A child’s pattern of play is a good guide to how far he has matured mentally and emotionally. At eighteen months, toddlers are already very interested in playing, but not with children their own age. Rather, their energies are directed toward exploring and mastering things- a toy car, a ball, a stacking tower of colorful rings.
Sometimes during the third year, youngsters begin to enjoy the first stages of social play, playing side by side with another child, though with no real interaction, in what psychologist’s term “parallel play.” Toddlers of this age, in the process of defining themselves as individual personalities, are absorbed in the lessons of “me”, “my”, and ” mine”. In their view, wanting something is tantamount to owning it, and sharing something seems the equivalent of losing it forever. These early play sessions are likely to be filled with frequent, though fleeting, conflicts.
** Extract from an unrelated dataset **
* WIr2 [Immm]: ML-LDA E_form -0.24 eV per atom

By about four years of age, the well adjusted child has broadened his play to include a greater degree of involvement with others. In this next stage, called “associative play,” children still play separately and individually, but they begin to engage in social chatter. If you listen closely to the conversation between two children of this age, you will notice that they are not really talking to their playmate, but are conduction separate monologues, each child talking about his own concerns without regard to the others. “Me first” is still the ruling sentiment, and a certain amount of friction is inevitable: hitting and pushing and fighting over toys typically peak at this age.